Your task ▸
Answer these questions from the forum post on Java and C CAS timing:
1. Starting from 0, what value is the long variable incremented to?
2. What time is reported for the C code?
3. What time is reported for the Java code?

Reading text ▸
● ● ● ●

Java CAS operation performs faster than C equivalent, why?

Java CAS operation performs faster than C equivalent, why? - java

Here I have Java and C code that tries to do an Atomic increment operation using CAS.
To increment an long variable from 0 to 500,000,000.
C : Time taken : 7300ms
Java : Time Taken : 2083ms
Can any one double check these results? Because I just can't believe them.

● ● ● ●

Information provided ▸
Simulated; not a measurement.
{"formula": "Ba3Ru2IrO9", "space_group": "R-3m", "property": "surface energy and work function", "of": {"face": "(1 0 -1 1)", "terminations": ["Ba, with O at 0.14 Å beneath it as cut", "BaO, with Ba at 1.06 Å beneath it as cut"]}, "method": {"name": "r²SCAN on a slab", "program": "dft", "known_error": "In our r²SCAN tests on four faces of Fe and Ni, work functions were 0.25 to 1.0 eV too low, and Fe's mean surface energy matched measurement; other magnets' are untested."}, "notes": ["The slab was started in the crystal's magnetic order, and no other was tried at the face.", "The surface stress is rough: in our test on one face of a metal, it went from 0.8 to 1.9 N/m with the mesh and the thickness.", "The moments are sizes, for each element's outermost atoms, however deep those lie. Each is within a sphere whose radius is about 0.4 of its atom's shortest bond, so a change in that bond at the face changes the value by that alone.", "The cut breaks 27.9 Ba–O (2.88 to 3.00 Å) and 2.3 Ru–O (1.99 Å) bonds per nm², for the two new faces together.", "The slab's two sides differ, so its energy and stress are their means, and any pair of numbers is in the order of the terminations.", "The slab is bare and stoichiometric. A learned potential (PET-OMat) chose its cut and starting positions, from which r²SCAN relaxed it, with its middle held. A reconstruction may have been missed, and no other thickness was tried.", "The values leave out spin–orbit coupling.", "The remaining notes are on the crystal's structure and ground state.", "Without a U, r²SCAN can turn an insulating oxide or halide with moments into a metal.", "The magnetic orders were compared without spin–orbit coupling, which is strong on Ru, and can change which is lowest.", "r²SCAN can give a metal moments that are too large, or that the real one lacks, and can choose the wrong order."], "caution": "The crystal's structure or ground state is in some doubt; see the notes after the results.", "values": {"mean_surface_energy_J_per_m2": 0.84, "work_function_eV": [3.54, 2.4], "mean_tensile_surface_stress_averaged_over_directions_N_per_m": 0.4, "outer_atoms_move_out_from_slab_middle_A": [{"Ba": -0.19}, {"Ba": -0.29, "O": -0.18}], "moment_within_spheres_of_topmost_atoms_μB": [{"Ru": 0.95}, {"Ru": 1.13}], "their_moment_within_spheres_in_the_crystal_μB": [{"Ru": 1.08}, {"Ru": 1.08}]}, "structure": {"cell": {"a": 5.766, "c": 21.775}, "sites": [["Ba", "3a", 0, 0, 0], ["Ba", "6c", 0, 0, 0.2185], ["Ru", "6c", 0, 0, 0.383], ["Ir", "3b", 0, 0, 0.5], ["O", "9e", 0.5, 0, 0], ["O", "18h", 0.1564, 0.8436, 0.5593]], "relaxed_in": "r²SCAN", "starting_structure": "a calculated one, made by putting other elements into a structure from the Materials Project or the Crystallography Open Database and relaxing it with the learned potential PET-OMat", "slab": {"atoms": 90, "thickness_A": 14.6, "surface_cell": {"a": 5.77, "b": 14.89, "gamma": 90.0}}}, "ground_state": {"method": "r²SCAN", "program": "dft", "energy_above_hull_meV_per_atom": 0, "magnetic_order": "antiferromagnetic"}, "notes_on_the_results": {"notes": ["Another cut of this face gives 0.85 J/m².", "The remaining notes are on the crystal's structure and ground state.", "The Ru ions lie on a symmetry axis and, by a rough count from the net moment, may have their d level partly filled, and no run started from a Jahn–Teller distortion that alternates from ion to ion. So r²SCAN could have missed a gap that needs such a distortion, or an order of the orbitals or charges."]}, "run_times": {"this_property": ["The learned potential PET-OMat, first guess at the structure, which DFT may not use (30 atoms): 19 s on 4 vCPUs (AMD EPYC).", "The learned potential PET-OMat, screening and relaxations of candidate slabs, 4 runs: from 2.0 min (at most 96 atoms, 1 face) to 11 min (at most 157 atoms, 6 faces) on 16 vCPUs (AMD EPYC), summing to 20 min.", "r²SCAN relaxation in a fixed cell, 4 runs (spin-polarised, cell with vacuum): from 49 s (30 atoms, 49 k-points, 7 steps) to 7.3 min (90 atoms, 21 k-points, 8 steps) on 16 vCPUs (AMD EPYC), summing to 20 min.", "r²SCAN single point, 2 runs (spin-polarised): 10 s (30 atoms, 560 k-points) and 13 s (90 atoms, 40 k-points, cell with vacuum) on one H100 GPU.", "r²SCAN single point, 5 runs (spin-polarised): from 55 s (30 atoms, 100 k-points, cell with vacuum) to 11 min (90 atoms, 40 k-points, cell with vacuum) on 16 vCPUs (AMD EPYC), summing to 25 min.", "Together these used 18 vCPU-hours and 22 s of an H100.", "These runs were for 4 cuts of its faces together."]}}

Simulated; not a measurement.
{"formula": "Tl2AgCuS2", "space_group": "Ibam", "property": "refractive index and optical absorption", "method": {"name": "r²SCAN+rVV10 by independent particles, moved to HSE06's gap, without excitons, local fields, phonons or spin–orbit coupling", "program": "dft", "known_error": "In our tests on 54 crystals with direct gaps over 1.2 eV, it missed the refractive index measured below the gap by 3% on average, while Abbe numbers were about a quarter too high, and absorption near the edge was often only half the measured."}, "notes": ["Local fields would lower the index and the absorption most for light polarised perpendicular to its layers. In our tests on four layered semiconductors, that index less the one within the layers was 0.2 to 0.6 too high, so a large birefringence may be half the real one, and a small one many times too small or of the wrong sign. If p, d or f levels of Tl form a band edge, spin–orbit coupling mixes them, which can brighten a weak or forbidden transition, though not one that parity forbids, and can shrink the spread between polarisations.", "The onsets share the error of HSE06's gap. In our tests on 80 compounds of Cu or Ag, HSE06 missed the measured gap by 0.35 eV on average, and was usually too narrow.", "Coordinates of k are in the reciprocal axes of the conventional cell.", "The remaining notes are on the crystal's structure and ground state.", "r²SCAN+rVV10 puts Cu's and Ag's filled d levels too high, so such a compound's gap is typically 0.6 to 1.1 eV too narrow, and can close.", "With spin–orbit coupling a gap in r²SCAN+rVV10 is usually too narrow, so it needn't be nearer the real one than the gap without."], "caution": "Some of these results are doubtful; see the notes after them.", "structure": {"cell": {"a": 5.738, "b": 15.912, "c": 5.727}, "sites": [["Tl", "8j", 0.2359, 0.1724, 0], ["Ag", "4a", 0, 0, 0.25], ["Cu", "4b", 0.5, 0, 0.25], ["S", "8j", 0.2129, 0.4057, 0]], "relaxed_in": "r²SCAN+rVV10", "starting_structure": "a calculated one from the Alexandria database"}, "values": {"refractive_index_at_long_wavelengths": 3.42, "electronic_permittivity": 11.7, "refractive_index_at_589_nm": 3.83, "refractive_index_at_589_nm_by_polarisation": {"along a": 3.65, "along b": 3.82, "along c": 4.01}, "birefringence_at_long_wavelengths": 0.326, "birefringence_at_589_nm": 0.357, "abbe_number": null, "onset_of_direct_absorption_at_1_per_μm_eV": 1.28, "onset_above_band_gap_eV": 0.34, "onset_of_direct_absorption_at_10_per_μm_eV": 1.53, "direct_absorption_at_589_nm_per_μm": 23, "efficiency_of_an_ideal_solar_cell_0.5_μm_thick_by_direct_absorption_percent": 21.7}, "ground_state": {"method": "r²SCAN+rVV10", "program": "dft", "energy_above_hull_meV_per_atom": 31, "magnetic_order": "none"}, "notes_on_the_results": {"notes": ["Every transition is moved up by 0.49 eV, which makes the least direct gap 1.14 eV, as in HSE06. The band gap in HSE06 is 0.94 eV, and without phonons nothing is absorbed between the two.", "The transition across r²SCAN+rVV10's least direct gap, at a point near k = (0.29, 0, 0), is forbidden or nearly so: its Kane energy 2|p|²/m is under 0.01 eV. The first transition at that point whose mean Kane energy is 1 eV or more lies 2.31 eV higher.", "Some polarisation reaches 1 per μm at 1.26 eV, and at 1.40 eV all of them do, a spread of 0.14 eV. By axis, it is first reached at 1.26 eV along a, 1.40 eV along b and 1.33 eV along c.", "Up to 8 eV, the mean ε₂, smoothed by 0.1 eV, has peaks of 11 at 2.8 eV and 10 at 4.3 eV.", "Light of 589 nm lies above the direct gap, so the index there is the real part of a complex one, which we haven't tested and which can change fast with the wavelength. The mean index doesn't rise from 656 nm to 486, where it is 3.94 and 3.65, so it has no Abbe number.", "Sunlight (AM1.5G) offers 51.6 mA/cm² above the band gap of 0.94 eV, of which a film 500 nm thick on a mirror, with no reflection at its front, absorbs 36.8 by direct transitions. With only the radiative loss of a perfect absorber with that gap, a film's efficiency would be 21.7%.", "Spin–orbit coupling, which is left out, narrows the least direct gap by 0.11 eV, and may move the onsets by as much."]}, "run_times": {"this_property": ["HSE06 single point with band energies (12 atoms, 64 k-points, bands at 9 k-points): 49 s on 16 vCPUs (Intel Xeon).", "HSE06 single point (12 atoms, 64 k-points): 31 s on 16 vCPUs (Intel Xeon).", "r²SCAN+rVV10 single point with independent-particle optics (12 atoms, 144 k-points, 126 bands, k·p interpolation between the k-points): 1.9 min on 4 vCPUs (Intel Xeon).", "r²SCAN+rVV10 single point with independent-particle optics (12 atoms, 144 k-points, 1 k-point for the optics, 18 empty bands): 59 s on 4 vCPUs (Intel Xeon).", "Together these used 33 vCPU-minutes."]}}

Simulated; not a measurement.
{"formula": "Sr2Al2SiO7", "space_group": "P2_1", "property": "Seebeck coefficient against doping and temperature", "of": {"carriers": "holes"}, "method": {"name": "Boltzmann equation at a constant relaxation time, on r²SCAN's bands with spin–orbit coupling", "program": "The DFT code and BoltzTraP2 26.3.1", "known_error": "In our only tests with gaps over 1 eV in r²SCAN, on three oxides and TiCoSb, whose gaps reach 2.2 eV, it fell short of all 14 measured coefficients, typically by a third."}, "notes": ["BoltzTraP2 interpolated the bands from 128 k-points that symmetry leaves distinct, and misses further points near the edges by about 1 meV.", "Each mass is that of one parabolic band with as many holes and the same conductivity or Seebeck coefficient.", "The values without an axis are for grains of all orientations side by side. In so low a symmetry the axes are the conductivity's principal ones, which are found anew at each doping and temperature.", "While one sign of carrier conducts, the coefficient depends on how the relaxation time changes with energy, and not on its length. The second set of values has scattering in proportion to the density of states, which in doped crystals missed measurements by more, nearly always falling short, and sometimes had the wrong sign.", "Doping only moves the Fermi level in the static crystal's bands, which is crude at 10²¹ per cm³. Phonon drag and polarons are left out, and whether the crystal can be so doped or so heated isn't calculated.", "The remaining notes are on the crystal's structure and ground state.", "The gap in r²SCAN is typically 20 to 30% too narrow, by our tests."], "caution": "Some of these results are doubtful; see the notes after them.", "values": {"net_doping_per_cm3": [1e+18, 1e+19, 1e+20, 1e+21], "seebeck_coefficient_microvolt_per_K": {"300 K": [735, 536, 339, 149], "600 K": [789, 590, 392, 192], "900 K": [816, 618, 419, 219]}, "seebeck_coefficient_with_scattering_by_density_of_states_microvolt_per_K": {"300 K": [671, 473, 279, 107], "600 K": [759, 561, 363, 171], "900 K": [803, 604, 406, 210]}, "seebeck_coefficient_by_axis_microvolt_per_K": {"best conducting": {"300 K": [737, 539, 342, 156], "600 K": [795, 597, 398, 200], "900 K": [818, 619, 421, 220]}, "second": {"300 K": [734, 536, 338, 138], "600 K": [777, 579, 380, 179], "900 K": [810, 612, 413, 214]}, "third": {"300 K": [713, 515, 320, 150], "600 K": [799, 601, 403, 210], "900 K": [838, 639, 441, 244]}}, "conductivity_over_relaxation_time_1e18_per_ohm_m_s": {"300 K": [0.0043, 0.043, 0.42, 3.8], "600 K": [0.0029, 0.029, 0.28, 2.6], "900 K": [0.0021, 0.021, 0.21, 1.9]}, "conductivity_over_relaxation_time_by_axis_1e18_per_ohm_m_s": {"best conducting": {"300 K": [0.0071, 0.071, 0.7, 6.3], "600 K": [0.005, 0.05, 0.49, 4.6], "900 K": [0.0037, 0.037, 0.37, 3.4]}, "second": {"300 K": [0.0052, 0.052, 0.51, 4.7], "600 K": [0.0033, 0.033, 0.32, 2.9], "900 K": [0.0023, 0.023, 0.23, 2.1]}, "third": {"300 K": [0.00062, 0.0062, 0.06, 0.47], "600 K": [0.0004, 0.004, 0.04, 0.37], "900 K": [0.00032, 0.0032, 0.032, 0.3]}}, "fermi_level_below_the_valence_band_top_eV": {"300 K": [-0.16, -0.1, -0.04, 0.03], "600 K": [-0.38, -0.26, -0.14, -0.01], "900 K": [-0.61, -0.43, -0.26, -0.07]}, "conductivity_mass_in_electron_masses": {"300 K": [6.6, 6.6, 6.6, 7.4], "600 K": [9.8, 9.8, 9.9, 11], "900 K": [13, 13, 13, 15]}, "seebeck_mass_in_electron_masses": {"300 K": [6.5, 6.5, 6.5, 6.0], "600 K": [4.9, 4.9, 4.9, 4.5], "900 K": [4.0, 4.0, 4.0, 3.8]}, "highest_power_factor_over_relaxation_time_1e10_W_per_m_K2_s": {"300 K": 8.7, "600 K": 9.6, "900 K": 9.3}, "doping_at_that_power_factor_per_cm3": {"300 K": 7e+20, "600 K": 1e+21, "900 K": 1e+21}, "seebeck_coefficient_at_that_power_factor_microvolt_per_K": {"300 K": 177, "600 K": 192, "900 K": 219}, "gap_of_these_bands_eV": 4.95}, "structure": {"cell": {"a": 5.268, "b": 7.836, "c": 7.846, "beta": 89.62}, "sites": [["Sr", "2a", 0.0042, 0, 0.0976], ["Sr", "2a", 0.0164, 0.6779, 0.4224], ["Al", "2a", 0.4669, 0.4763, 0.6074], ["Al", "2a", 0.499, 0.3344, 0.2466], ["Si", "2a", 0.4571, 0.1924, 0.8915], ["O", "2a", 0.2077, 0.9774, 0.388], ["O", "2a", 0.2392, 0.6932, 0.1045], ["O", "2a", 0.3141, 0.6655, 0.6788], ["O", "2a", 0.3186, 0.42, 0.4139], ["O", "2a", 0.3196, 0.2529, 0.0718], ["O", "2a", 0.3274, 0.0066, 0.8467], ["O", "2a", 0.3386, 0.3222, 0.7499]], "relaxed_in": "r²SCAN", "starting_structure": "a calculated one from the Materials Project"}, "ground_state": {"method": "r²SCAN", "program": "dft", "energy_above_hull_meV_per_atom": 0, "magnetic_order": "none"}, "notes_on_the_results": {"notes": ["The holes are so heavy that they may hop rather than move in bands, which the calculation assumes.", "The bands have a gap of 4.95 eV, against a gap of 4.96 eV without spin–orbit coupling.", "Within 0.3 eV of their top, the valence bands have maxima at the zone-boundary point k = (0.5, 0, 0) (one valley), at the zone-boundary point k = (0.5, 0, 0) (one valley, 0.04 eV lower), at a point near k = (0.47, 0.25, 0.46) (2 valleys, 0.26 eV lower) and at the zone-boundary point k = (0.5, 0.5, 0) (one valley, 0.30 eV lower). Here k is in the reciprocal axes of the conventional cell. Valleys with a barrier of under 15 meV between them count as one.", "The highest power factor is sought among the dopings of 10¹⁷ to 10²¹ per cm³ that give the coefficient the carriers' own sign, and leave the Fermi level within 0.5 eV of the gap. At 600 and 900 K it is still rising at one of those limits."]}, "run_times": {"this_property": ["r²SCAN+SOC single point with band energies, 3 runs (24 atoms, 24 k-points): from 39 s (bands at 44 k-points) to 66 s (bands at 82 k-points) on 16 vCPUs (AMD EPYC), summing to 2.5 min.", "BoltzTraP2, band interpolation and Boltzmann transport (24 atoms, 28 bands, 128 irreducible k-points): 6 s on 4 vCPUs (Intel Xeon).", "BoltzTraP2, band interpolation and search for valleys (24 atoms, 28 bands, 128 irreducible k-points): 2 s on 4 vCPUs (Intel Xeon).", "Together these used 40 vCPU-minutes."]}}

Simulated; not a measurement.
{"formula": "NiMn2Se3", "space_group": "P2_1/m", "property": "magnetic ground state among collinear orders", "method": {"name": "r²SCAN+rVV10", "program": "dft", "known_error": "On metals of V to Ni other than oxides and halides in our tests, it told rightly whether a magnet has a net moment or is an antiferromagnet in 82 of 96, made strong magnets' net moments 14% too large on average, and gave moments to 13 of 22 that have no magnetic order. Its competing phases and elements may have used any of our builds. Put on one zero, their energies agreed within 0.13 meV per atom in nine of ten, but about one magnetic run in fifty ended in another state."}, "notes": ["The moments are spins alone, and a site's is that within a sphere whose radius is about 0.4 of its atom's shortest bond.", "A label such as Mn1 counts that element's sites, in the structure's order.", "Plain r²SCAN's moments in the antiferromagnetic metals that we tested were about right where the measured ones are large, but 1 to 2 μB too high where those are about 2 μB or less. Plain r²SCAN also gives moments, small or large, to many metals that have no magnetic order.", "Without a U, r²SCAN+rVV10 can turn an insulating sulfide or selenide with moments into a metal, as r²SCAN did GaV₄S₈ in our tests, though most such metals had no gap in HSE06 either.", "r²SCAN's large moments on Mn made several metals' volumes over 5% too large in our tests."], "caution": "Some of these results are doubtful; see the notes after them.", "structure": {"cell": {"a": 6.955, "b": 3.654, "c": 9.162, "beta": 84.11}, "sites": [["Ni", "2e", 0.0799, 0.25, 0.4187], ["Mn", "2e", 0.155, 0.25, 0.6965], ["Mn", "2e", 0.7319, 0.25, 0.0085], ["Se", "2e", 0.4363, 0.25, 0.8369], ["Se", "2e", 0.7348, 0.25, 0.5009], ["Se", "2e", 1.075, 0.25, 0.1619]], "relaxed_in": "r²SCAN+rVV10", "starting_structure": "a calculated one from the Open Quantum Materials Database"}, "values": {"magnetic_order": "antiferromagnetic", "kind_of_order_is_decided_in_this_method": false, "net_moment_μB_per_formula_unit": 0.0, "site_moments_μB": {"Ni": [0.77, -0.77], "Mn1": [3.96, -3.96], "Mn2": [4.14, -4.14], "Se2": [0.13, -0.13], "Se3": [0.05, -0.05]}, "list_of_orders": [{"order": "parallel spins on Mn1 and Mn2 with Ni opposed", "energy_meV_per_magnetic_atom": 0}, {"order": "spins opposed in none of the Mn1–Mn2 pairs at 3.63 Å, all of the Mn2–Mn2 pairs at 3.77 Å, none of the Mn1–Mn2 pairs at 3.90 Å, all at 5.15 Å and none at 5.35 Å", "energy_meV_per_magnetic_atom": 9.0}, {"order": "the ground state's order (spins opposed in all of the Mn1–Mn2 pairs at 3.63 Å, all of the Mn2–Mn2 pairs at 3.77 Å, none of the Mn1–Mn2 pairs at 3.90 Å, none at 5.15 Å and none at 5.35 Å)", "energy_meV_per_magnetic_atom": 12.5}, {"order": "spins opposed in all of the Mn1–Mn2 pairs at 3.63 Å, none of the Mn2–Mn2 pairs at 3.77 Å, all of the Mn1–Mn2 pairs at 3.90 Å, all at 5.15 Å and all at 5.35 Å", "energy_meV_per_magnetic_atom": 57}]}, "ground_state": {"method": "r²SCAN+rVV10", "program": "dft", "energy_above_hull_meV_per_atom": 104}, "notes_on_the_results": {"notes": ["By their coarse meshes of k-points, the list's energies can be several meV off.", "The crystal's relaxation moved far from the starting structure.", "The crystal's strongest bonds, judged by their lengths, formed layers before its relaxation, and now form a three-dimensional network.", "The magnetic order is undecided, since the lowest states are too close to rank with confidence. One of them has a net moment of 8.0 μB per formula unit, and the values are for another. Spins are parallel out to 2.54 Å, and opposed in all of the Mn1–Ni pairs at 2.65 Å and in all at 2.73 Å. The pairs that Se bridges at over 140° are Mn–Se–Mn at 5.16 Å (176°) and 5.33 Å (172°), all parallel.", "This is the lowest state found from 39 collinear starts. The list's distances and energies, per Ni or Mn atom, are from rougher runs with fewer k-points, on the structure relaxed from parallel spins. With the two compared states relaxed and with the full k-points, this state lies 1.6 meV per Ni or Mn atom below the state whose large Mn spins are parallel. The list leaves out further states, from +13.8 up.", "This order ends lower than in the list, after a relaxation that strains the crystal by up to 1.3% and shifts atoms by up to 0.14 Å."]}}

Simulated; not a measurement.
{"formula": "Co5ZnGa4", "space_group": "P4/mmm", "property": "electric field gradients and quadrupole couplings", "method": {"name": "r²SCAN", "program": "dft", "known_error": "In our tests on 74 crystals, none a known magnet or with a U, 83 quadrupole couplings lay typically 10% from the measured ones, but small ones can be far off, and in four salts with nearly degenerate d orbitals Fe's Mössbauer splittings were mostly 1.6 to 3 times too large."}, "notes": ["The gradients are for atoms at rest. Vzz is the tensor's principal value of largest size. A coupling is the size of eQVzz/h, for the isotope's tabulated quadrupole moment Q (Stone, IAEA, INDC(NDS)-0833, 2021). A site's number counts its element's sites in the structure's order.", "The gradients are those of the magnetic state, whose order, uneven filling of the orbitals or slight distortion can give a site a gradient or an asymmetry that the structure's symmetry forbids. Where it makes a site's atoms differ, the largest is given. An NQR line leaves out the hyperfine field of that order, which would split it.", "The remaining notes are on the crystal's structure and ground state.", "r²SCAN puts the magnetic metals Cr, Fe and Co too low in energy beside many of their compounds, so one that has been made can seem unstable, most of all where that element is among its competing phases.", "r²SCAN can give a metal moments that are too large, or that the real one lacks, and can choose the wrong order."], "caution": "Some of these results are doubtful; see the notes after them.", "structure": {"cell": {"a": 2.882, "c": 14.089}, "sites": [["Co", "1a", 0, 0, 0], ["Co", "2g", 0, 0, 0.1991], ["Co", "2g", 0, 0, 0.3973], ["Zn", "1d", 0.5, 0.5, 0.5], ["Ga", "2h", 0.5, 0.5, 0.1003], ["Ga", "2h", 0.5, 0.5, 0.3019]], "relaxed_in": "r²SCAN", "starting_structure": "a calculated one from the Alexandria database"}, "values": {"sites": {"Co1": {"Vzz_1e21_V_per_m2": 2.37, "asymmetry": 0.45, "isotope": "59Co", "quadrupole_coupling_size_MHz": 24.1, "highest_NQR_line_MHz": 5.05}, "Co2": {"Vzz_1e21_V_per_m2": 2.49, "asymmetry": 0.41, "isotope": "59Co", "quadrupole_coupling_size_MHz": 25.3, "highest_NQR_line_MHz": 5.33}, "Co3": {"Vzz_1e21_V_per_m2": -0.65, "asymmetry": 0.56, "isotope": "59Co", "quadrupole_coupling_size_MHz": 6.62, "highest_NQR_line_MHz": 1.37}, "Zn": {"Vzz_1e21_V_per_m2": 0.93, "asymmetry": 0.96, "isotope": "67Zn", "quadrupole_coupling_size_MHz": 2.74, "highest_NQR_line_MHz": 0.729}, "Ga1": {"Vzz_1e21_V_per_m2": -0.82, "asymmetry": 0.04, "Vzz_axis": "at right angles to c", "isotope": "69Ga", "quadrupole_coupling_size_MHz": 3.39, "highest_NQR_line_MHz": 1.7}, "Ga2": {"Vzz_1e21_V_per_m2": 0.69, "asymmetry": 0.99, "isotope": "69Ga", "quadrupole_coupling_size_MHz": 2.84, "highest_NQR_line_MHz": 1.63}}}, "ground_state": {"method": "r²SCAN", "program": "dft", "energy_above_hull_meV_per_atom": 19, "magnetic_order": "antiferromagnetic"}, "notes_on_the_results": {"notes": ["By Löwdin's projections, Ga1's p orbital along the axis of Vzz holds 0.83 electrons, and the two across it 0.81 each on average; Ga2's p orbital along the axis of Vzz holds 0.82 electrons, and the two across it 0.88 each on average. These counts move charge from anions to cations, so they compare only between sites with like neighbours, and to about 0.03 electron. In our tests an imbalance of under 0.2 electron followed the gradient poorly.", "At Co1, Co2, Co3 and Zn, a coarser mesh of k-points may change the gradient by up to a quarter, or by 0.04 × 10²¹ V/m² where it is small.", "Where the asymmetry is near 1, Vzz's sign and axis say little.", "The remaining notes are on the crystal's structure and ground state.", "In its magnetic order, a distortion strains the crystal by up to 2.2%, which is averaged out in the structure that is given."]}, "run_times": {"this_property": ["r²SCAN single point with electric field gradients, 2 runs (20 atoms, spin-polarised): 1.7 min (459 k-points) and 2.6 min (880 k-points) on 16 vCPUs (AMD EPYC).", "r²SCAN single point (20 atoms, 392 k-points, spin-polarised): 2.9 min on 16 vCPUs (AMD EPYC).", "Together these used 1.9 vCPU-hours."]}}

● ● ● ●

Result for this exercise ▸
1. 500,000,000
2. 7300ms
3. 2083ms